Playing with trading
The last Structure we did on Jushi ($JUSH) included a spreadsheet I was playing around with.
Google Finance is an amazing plug-in for Excel – and pulls near real-time metrics into any spreadsheet. It’s limited of course: no historical data (natch); it doesn’t offer a wide array of metrics; and it doesn’t warrant the information either. Professional data services have that latter characteristic as well, except they have a far higher bar to meet. And being commercialized, data quality is typically far higher. At any rate, Google Finance is still a very useful (and free) tool for the DIY analyst.
Since we have many current and aspiring traders here (you know who you are), I thought I’d update that spreadsheet to include the latest quarter, and do some analysis around the delta. Absolute values aren’t particularly useful to a trader. It’s in the rates of change (delta) where money is made, and trade discovers the exposure they want to take on. Volatility can be seen as a measure of the velocity of delta. <Options traders will know that the ‘delta of delta’ is also known as gamma, and way out of scope here. I’ll include my usual “please don’t touch options w/o a complete understanding of the underlying exposures” caveat. Seriously. Please don’t.>
Any trade that’s put on needs to have a specific purpose, a timeframe, and a costing. Similarly, investments need to be reviewed for changing circumstances. One might view a trade like a dating partner, where an investment is more like marriage. A higher level of commitment is the difference (but neither are necessarily permanent).
Back to delta, I put together a quick spreadsheet that compared market cap divided by sales by MSO ‘tier’. One could view it as as an applied DCF calculation using share price as a present value. That table said to me that both Curaleaf ($CURA) and Terrascend ($TER) were priced higher per dollar of expected sales than peers. (The Tier 3’s are showing what would be expected of higher risk: more volatility = greater variance from mean. <Please ignore Vireo, I made an error last time around, it’s been corrected>.
My purpose for doing this table was to answer a specific question: I am interested in MSO exposure, but assume I can’t figure out who to buy. If I do buy a basket of Tier 1’s, how might I know how to weight them in my portfolio?
Our outliers last time indeed changed QoQ. We also see a strong bullishness priced into $PLTH:

From an exposure standpoint, in the Tier 1’s, a high positive variance to average suggests a premium is priced into a particular company relative to sales. In this case, $CURA’s had a higher per average dollar of market cap per dollar of sales. Now? Back to earth, and essentially on average.

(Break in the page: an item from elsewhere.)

Simulation summary

Compound	System	Method	Remark	Result
O interstitial in amorphous In-Ga-Zn-O (In:Ga:Zn = 1:2:1)	at a site where it rests at charge 0 as a peroxide ion, with O bonded to Ga at 1.91 Å, Ga at 2.11 Å, and O bonded to Ga at 1.95 Å, Zn at 2.03 Å, Fermi level at the conduction band minimum, against ½O2	r2SCAN	a learned potential made the glass; not checked against measurements, and a related check on crystals missed; one site in one model; includes a lasting rearrangement of the glass	defect formation energy E^f[X^q] for q = -2 -0.97 eV
bare Ru(0001)	tricarbonyl(trimethylenemethane)ruthenium adsorbed on a full inhibitor layer of (dimethylamino)trimethylsilane (bound by SiMe3(NMe2) → SiC5H14N* + ½ H2; 1.9 per nm²), less one molecule per cell,, 1.57 nm² cell	transition-state theory on optB88-vdW//r²SCAN+rVV10	not checked against measurements; with estimated vibrations	activation energy for molecular desorption from the Arrhenius equation at 250 °C 3.22 eV; log10 of the molecular desorption rate constant in s⁻¹ at 150 °C -20.2; log10 of the molecular desorption rate constant in s⁻¹ at 250 °C -12.8; log10 of the molecular desorption rate constant in s⁻¹ at 350 °C -7.8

If I had been buying a basket of Tier 1 back in January, my weightings would have been relatively highest in $TRUL, and lowest in $CURA. If the market backed off, I would have expected to lose the least value per revenue dollar relative to Tier 1 valuation. It doesn’t mean I wouldn’t have lost money.
What that specific position does is address was a very specific purpose: I expected all of the stocks I bought to advance (that’s why I went long), and, I am speculating that $CURA will advance more slowly relative to its’ peers.

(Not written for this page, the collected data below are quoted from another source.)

Simulation summary

chalcopyrite CuAlS2 (I-42d) (-1% biaxial strain in the (110) plane) was studied in PBEsol, where its median energy of optical transitions equals 5.937 eV, its elastic strain energy equals 1.870 meV/atom and its direction-averaged in-plane stress σip (positive for tension) equals -1.584 GPa.
thortveitite-type scandium digermanate (at 9 GPa) was studied in PBEsol, where its median energy of optical transitions equals 8.899 eV.
Within r²SCAN+rVV10, Ru2As3Bi (Pm) is found to have a median energy of optical transitions of 2.928 eV.
YLuN2 (yttrium lutetium nitride) (No. 164) (at 8 GPa) was studied in r2SCAN, where its median energy of optical transitions equals 3.657 eV.
Within r2SCAN, germanium(II) sulfide (No. 129) is found to have a median energy of optical transitions of 2.389 eV.
Within r2SCAN, Sr3MoO6 (C2/m) is found to have a median energy of optical transitions of 7.654 eV.
Within PBEsol, B-type yttrium sesquioxide is found to have a median energy of optical transitions of 8.672 eV.
Within rev-vdW-DF2, Pt2Hf2S3Se5 (No. 6) is found to have a median energy of optical transitions of 2.421 eV.
As2SSe2 (No. 12) was studied in LDA, where its median energy of optical transitions equals 2.639 eV.
LuYC3N6 (No. 8) (on the lattice of YScC3N6) was studied in r2SCAN, where its median energy of optical transitions equals 7.404 eV.
Within LDA, bismuth(III) chloride (No. 59) is found to have a median energy of optical transitions of 5.288 eV.
Zr2N2Te (No. 71) (+3% biaxial strain in the (001) plane, other dimensions held) was studied in PBEsol, where its median energy of optical transitions equals 3.399 eV, its elastic strain energy equals 30.21 meV/atom and its direction-averaged in-plane stress σip (positive for tension) equals 8.042 GPa.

By doing this, I expected to make superior returns…..as opposed to equal weighting.
I didn’t do the trade. But, I wanted to provide an example of the need for a trade/position to have specific purpose. And that a trade book needs to have coherence in the positions it takes on. Having unseen cross-hedges laying around – or stacking risk – muddies exposure and clips returns.
I’d encourage the interested reader to do a look back between January 15th and April 12th, and do a paper trade with weightings as I’ve suggested on the equities. Then compare the returns on both of the positions. You’ll see that the portfolio with equal weighting will have lost less than the equally weighted portfolio. I’d kind expect that too, because the position was built around maximizing upside exposure. Should relative before/after ratios have held, I’d expect it to have been an equal loss to the equal weight. Either or, the core premise (prices increasing) didn’t hold.
And hey, there’s a hundred ways to look at the data in the table. Along with a hundred ways it could be made better (or worse). Some folks will think it’s dumb, some not. And that’s fine. Because forward views are subjective, and so are the positions one takes to exploit them.
What is inarguable, is that trades require specific purpose, that exposures are clean, and that they require specific entry/exit points.
I’m putting this up to give you a springboard into how a trader looks at position. And because I really didn’t want to do a Structure on 4Front ($FFNT) this morning.
These latest numbers say to me that $HBOR is seen to be a mutt, and that $PLTH is a darling. It also says that expected revenues in the Tier 1’s are now being priced relatively equal by the market. You’ll probably have your own views on it all. Good.
The preceding is the opinion of the author, and is in no way intended to be a recommendation to buy or sell any security or derivative.